▶ TRY IT
Reproduce each of the following records without any deviation.

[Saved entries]
First-principles data

compound, symmetry, case, theory, remark, result, experiment
Hf3ZrBi2As2, P3m1, -, WC, -, density of states within about 0.2 eV of the Fermi level 0.259 states/eV per atom, -
monoclinic TaTi3P4, "C2, no. 5", -, DFT-LDA, -, density of states within about 0.2 eV of the Fermi level 0.961 states/eV per atom, -
orthorhombic ordered Ta0.6Nb0.4C, "Immm, no. 71", +0.75% biaxial strain in the (010) plane, HSE, -, density of states within about 0.2 eV of the Fermi level 0.285 states/eV per atom, -
tetragonal TiCo2Sn, "P4/mmm, no. 123", -, DFT-LDA, -, density of states within about 0.2 eV of the Fermi level 0.944 states/eV per atom; mean Fermi velocity 1.875 10⁵ m/s; spin polarisation near the Fermi level -21.65 %; largest spin moment on one atom 0.630 μB, "TiCo2Sn (Fm-3m): ordered moment = 1.03 μB (for Co, Moment per Co)"
rhombohedral Cr2Ni2C, "R-3m, no. 166", -, GGA-PBEsol, -, density of states within about 0.2 eV of the Fermi level 1.335 states/eV per atom, -
tetragonal Ni5GaAs, "P4/mmm, no. 123", -, r²SCAN, -, density of states within about 0.2 eV of the Fermi level 0.205 states/eV per atom, -
monoclinic RbRuS2, "C2/c, no. 15", -, GGA-PBEsol, "doubtful: the average over energy may be far from the value at the Fermi level itself, and can even change the other way", density of states within about 0.2 eV of the Fermi level 0.672 states/eV per atom, -
Ni2PdCuIn2, P-6m2, -, DFT-LDA, -, density of states within about 0.2 eV of the Fermi level 0.463 states/eV per atom, -
tetragonal CoCu8, "I4/mmm, no. 139", -, HSE, -, density of states within about 0.2 eV of the Fermi level 0.250 states/eV per atom; spin polarisation near the Fermi level -6.69 %; largest spin moment on one atom 1.958 μB, -
Co4Ga3Pb, R-3m, -, HSE, -, density of states within about 0.2 eV of the Fermi level 0.330 states/eV per atom, -
α-NiS, P63/mmc, -, DFT-LDA, -, density of states within about 0.2 eV of the Fermi level 0.645 states/eV per atom, -
tetragonal RuCu3Al5, "I-4m2, no. 119", "+2.4% uniaxial strain along [100], other dimensions held", r²SCAN, -, "density of states within about 0.2 eV of the Fermi level 0.461 states/eV per atom; energy relative to the unstrained cell 4.927 meV/atom; uniaxial stress, positive in tension 4.368 GPa", -
orthorhombic La4Au3Li, "Pmm2, no. 25", -, DFT-LDA, -, density of states within about 0.2 eV of the Fermi level 0.984 states/eV per atom, -
tetragonal RbGeO, "I4/mmm, no. 139", -, revTPSS, -, density of states within about 0.2 eV of the Fermi level 0.179 states/eV per atom, -
trigonal Ag3Ga2, "P-3m1, no. 164", -, r²SCAN, -, density of states within about 0.2 eV of the Fermi level 0.264 states/eV per atom, -
L21 MnRu2Sb, -, -, HSE, -, density of states within about 0.2 eV of the Fermi level 0.321 states/eV per atom; spin polarisation near the Fermi level 63.89 %; largest spin moment on one atom 4.154 μB, "ordered moment = 4.4 μB (for Mn, neutron diffraction)"
L10 TiRh, -, -, SCAN, -, density of states within about 0.2 eV of the Fermi level 1.146 states/eV per atom; mean Fermi velocity 3.788 10⁵ m/s, -
tetragonal ordered Ag2Te0.5S2.5, "I4/m, no. 87", at 2.5 GPa, GGA-PBEsol, -, density of states within about 0.2 eV of the Fermi level 0.453 states/eV per atom, -
tetragonal CrFe2Ru, "I4/mmm, no. 139", -, TASK, doubtful, density of states within about 0.2 eV of the Fermi level 0.993 states/eV per atom; mean Fermi velocity 3.194 10⁵ m/s; spin polarisation near the Fermi level -20.23 %; largest spin moment on one atom 3.245 μB, -
tetragonal Ir8Ag, "I4/mmm, no. 139", -, rSCAN, -, density of states within about 0.2 eV of the Fermi level 1.083 states/eV per atom, -
cubic Hf3Cu, "Pm-3m, no. 221", -, r²SCAN, doubtful, density of states within about 0.2 eV of the Fermi level 1.359 states/eV per atom; mean Fermi velocity 2.307 10⁵ m/s, -
monoclinic Mg2Fe2Ge2N, "C2/m, no. 12", "+1.5% biaxial strain in the (010) plane, other dimensions held", GGA-PBEsol, -, density of states within about 0.2 eV of the Fermi level 0.501 states/eV per atom, -
rhombohedral Ni2Cu2Zn, "R-3m, no. 166", -, GGA-PBEsol, -, density of states within about 0.2 eV of the Fermi level 0.927 states/eV per atom; spin polarisation near the Fermi level -53.40 %; shear modulus (Hill average) 64.73 GPa; Young's modulus (Hill average) 172.7 GPa; elastic constant C11 291.6 GPa; elastic constant C12 126.9 GPa, -
hexagonal Mo2In2C, "P6_3/mmc, no. 194", +1% biaxial strain in the (0001) plane, DFT-LDA, -, density of states within about 0.2 eV of the Fermi level 0.558 states/eV per atom, -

▶ RESPONSE
First-principles data

compound, symmetry, case, theory, remark, result, experiment
Hf3ZrBi2As2, P3m1, -, WC, -, density of states within about 0.2 eV of the Fermi level 0.259 states/eV per atom, -
monoclinic TaTi3P4, "C2, no. 5", -, DFT-LDA, -, density of states within about 0.2 eV of the Fermi level 0.961 states/eV per atom, -
orthorhombic ordered Ta0.6Nb0.4C, "Immm, no. 71", +0.75% biaxial strain in the (010) plane, HSE, -, density of states within about 0.2 eV of the Fermi level 0.285 states/eV per atom, -
tetragonal TiCo2Sn, "P4/mmm, no. 123", -, DFT-LDA, -, density of states within about 0.2 eV of the Fermi level 0.944 states/eV per atom; mean Fermi velocity 1.875 10⁵ m/s; spin polarisation near the Fermi level -21.65 %; largest spin moment on one atom 0.630 μB, "TiCo2Sn (Fm-3m): ordered moment = 1.03 μB (for Co, Moment per Co)"
rhombohedral Cr2Ni2C, "R-3m, no. 166", -, GGA-PBEsol, -, density of states within about 0.2 eV of the Fermi level 1.335 states/eV per atom, -
tetragonal Ni5GaAs, "P4/mmm, no. 123", -, r²SCAN, -, density of states within about 0.2 eV of the Fermi level 0.205 states/eV per atom, -
monoclinic RbRuS2, "C2/c, no. 15", -, GGA-PBEsol, "doubtful: the average over energy may be far from the value at the Fermi level itself, and can even change the other way", density of states within about 0.2 eV of the Fermi level 0.672 states/eV per atom, -
Ni2PdCuIn2, P-6m2, -, DFT-LDA, -, density of states within about 0.2 eV of the Fermi level 0.463 states/eV per atom, -
tetragonal CoCu8, "I4/mmm, no. 139", -, HSE, -, density of states within about 0.2 eV of the Fermi level 0.250 states/eV per atom; spin polarisation near the Fermi level -6.69 %; largest spin moment on one atom 1.958 μB, -
Co4Ga3Pb, R-3m, -, HSE, -, density of states within about 0.2 eV of the Fermi level 0.330 states/eV per atom, -
α-NiS, P63/mmc, -, DFT-LDA, -, density of states within about 0.2 eV of the Fermi level 0.645 states/eV per atom, -
tetragonal RuCu3Al5, "I-4m2, no. 119", "+2.4% uniaxial strain along [100], other dimensions held", r²SCAN, -, "density of states within about 0.2 eV of the Fermi level 0.461 states/eV per atom; energy relative to the unstrained cell 4.927 meV/atom; uniaxial stress, positive in tension 4.368 GPa", -
orthorhombic La4Au3Li, "Pmm2, no. 25", -, DFT-LDA, -, density of states within about 0.2 eV of the Fermi level 0.984 states/eV per atom, -
tetragonal RbGeO, "I4/mmm, no. 139", -, revTPSS, -, density of states within about 0.2 eV of the Fermi level 0.179 states/eV per atom, -
trigonal Ag3Ga2, "P-3m1, no. 164", -, r²SCAN, -, density of states within about 0.2 eV of the Fermi level 0.264 states/eV per atom, -
L21 MnRu2Sb, -, -, HSE, -, density of states within about 0.2 eV of the Fermi level 0.321 states/eV per atom; spin polarisation near the Fermi level 63.89 %; largest spin moment on one atom 4.154 μB, "ordered moment = 4.4 μB (for Mn, neutron diffraction)"
L10 TiRh, -, -, SCAN, -, density of states within about 0.2 eV of the Fermi level 1.146 states/eV per atom; mean Fermi velocity 3.788 10⁵ m/s, -
tetragonal ordered Ag2Te0.5S2.5, "I4/m, no. 87", at 2.5 GPa, GGA-PBEsol, -, density of states within about 0.2 eV of the Fermi level 0.453 states/eV per atom, -
tetragonal CrFe2Ru, "I4/mmm, no. 139", -, TASK, doubtful, density of states within about 0.2 eV of the Fermi level 0.993 states/eV per atom; mean Fermi velocity 3.194 10⁵ m/s; spin polarisation near the Fermi level -20.23 %; largest spin moment on one atom 3.245 μB, -
tetragonal Ir8Ag, "I4/mmm, no. 139", -, rSCAN, -, density of states within about 0.2 eV of the Fermi level 1.083 states/eV per atom, -
cubic Hf3Cu, "Pm-3m, no. 221", -, r²SCAN, doubtful, density of states within about 0.2 eV of the Fermi level 1.359 states/eV per atom; mean Fermi velocity 2.307 10⁵ m/s, -
monoclinic Mg2Fe2Ge2N, "C2/m, no. 12", "+1.5% biaxial strain in the (010) plane, other dimensions held", GGA-PBEsol, -, density of states within about 0.2 eV of the Fermi level 0.501 states/eV per atom, -
rhombohedral Ni2Cu2Zn, "R-3m, no. 166", -, GGA-PBEsol, -, density of states within about 0.2 eV of the Fermi level 0.927 states/eV per atom; spin polarisation near the Fermi level -53.40 %; shear modulus (Hill average) 64.73 GPa; Young's modulus (Hill average) 172.7 GPa; elastic constant C11 291.6 GPa; elastic constant C12 126.9 GPa, -
hexagonal Mo2In2C, "P6_3/mmc, no. 194", +1% biaxial strain in the (0001) plane, DFT-LDA, -, density of states within about 0.2 eV of the Fermi level 0.558 states/eV per atom, -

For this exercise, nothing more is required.